From historians and academics to public agencies and government watchdogs, the innovative data tool ICIJ built to power its biggest journalistic investigations is finding a whole new audience of researchers eager to put it to use in other fields.
Datashare, the journalism collaborative’s foundational technology, has been downloaded more than 20,000 times over the last four years by historians, academics, public agencies, government watchdogs and journalists all over the world.
The game-changing software can process millions of documents in many different languages and formats, detecting and extracting key information more efficiently than previously possible.
“We wouldn’t have been able to do Pandora Papers without it,” said ICIJ’s chief technology officer Pierre Romera Zhang, referring to the landmark 2021 investigation that was the largest journalism collaboration in history.
Romera Zhang understood the power of the technology for the investigative journalists that his team worked with to build the tool, but he didn’t anticipate then that thousands of other researchers would find it useful, too.
ICIJ will never know the full impact of Datashare because, for privacy reasons, it doesn’t collect information about who has downloaded it or what they’re analyzing because that data stays securely on users’ private servers or local computers.
“It’s a big mystery,” said Soline Ledésert, ICIJ’s user experience designer and one of the lead managers on the Datashare project. “It’s useful for any organization that needs to explore documents, especially if they are documents in different formats.”
John Bassett, a PhD student in history at the University of Wisconsin-Madison, said the software holds promise for researchers like him.
“Currently, most historians’ lack of technical expertise means that even if a lucky researcher found a huge new stack of documents, she’d likely have to wait for a big institution to acquire, digitize and republish them before she could ever do something as simple as a keyword search,” said Bassett, who studies the Philippines.
Amateur historians without institutional ties would be completely out of luck, he said.
“The promise of Datashare for someone like me is that it can take in a really wide range of types of documents and make it possible to search and browse,” Bassett said. “That’s a game changer.”
The software uses natural language processing to extract named entities from documents in virtually any format. Artificial intelligence capabilities allow the software to recognize names, locations and email addresses based on context.

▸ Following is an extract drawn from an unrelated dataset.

Relaxed point defects in TlAgCd2As2Se6 (I-42m)

Each is one defect in a periodic cell, named by the atoms that it adds and removes. Nearby atoms may have rearranged, and its site needn't be the most stable one. Unless it was free, the lattice is the bulk crystal's, which may come from another functional.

For example, Datashare is able to discern that the sentence “Paris Hilton was in London” refers to the socialite and not a hotel in France.
Another key feature of Datashare is its batch search capabilities. For example, if a user wants to search millions of documents for references to members of the U.S. Congress, Datashare allows them to search for all the lawmakers at once. Before Datashare, that kind of research would have required 535 separate searches.
Datashare was essential to analyzing the millions of leaked documents in the Pandora Papers, Ledésert said.
Without it, journalists would have had to read every document. They would have missed mentions of key figures that they wouldn’t have thought to search for and never expected to find. That is, people such as international superstar Shakira, German model Claudia Schiffer, acclaimed Spanish singer Julio Iglesias, British pop-rock icon Elton John, British-Italian actress Monica Bellucci, former Beatle Ringo Starr, Argentine soccer player Angel Di Maria and numerous other high-profile figures.
“We wouldn’t have known that” without Datashare, Ledésert said.
ICIJ shares the technology to fulfill its mission of empowering journalists all over the world to expose wrongdoing in their own regions.
“Providing open-source software is a way to facilitate access to information, and this is what ICIJ wants to do,” Romera Zhang said. “We want to provide more information and more easy access to information so people can become part of the democratic debate.”
Providing open-source software is a way to facilitate access to information, and this is what ICIJ wants to do.
— Pierre Romera Zhang, ICIJ’s chief technology officer
ICIJ also has benefitted from open-source technology created by others such as Apache Tika and Tesseract OCR.
“As a developer, you work with a lot of open-source resources,” Romera Zhang said. Publicly sharing the code underpinning Datashare “is a way to give back to the community that really gave us a lot.”
ICIJ’s technology team is developing new features that leverage the power of artificial intelligence to extract documents from massive data sets. Users will be able to query, for example, all invoices in a jumble of millions of different kinds of documents, Romera Zhang said. Or they could ask for all email messages related to creating an offshore entity, and Datashare will deliver.
“The software is never finished. We’re always developing it to meet new needs directly inspired by reporters working on ICIJ investigations” Ledésert said.
Developers next want to create features that will help users organize information, build their own knowledge bases and recognize connections between data points.
The challenge, Romera Zhang said, is melding many complex features together while still keeping the software easy to use.
“Datashare is in very active development,” he said. “It’s great, but in the future it’s going to be amazing.”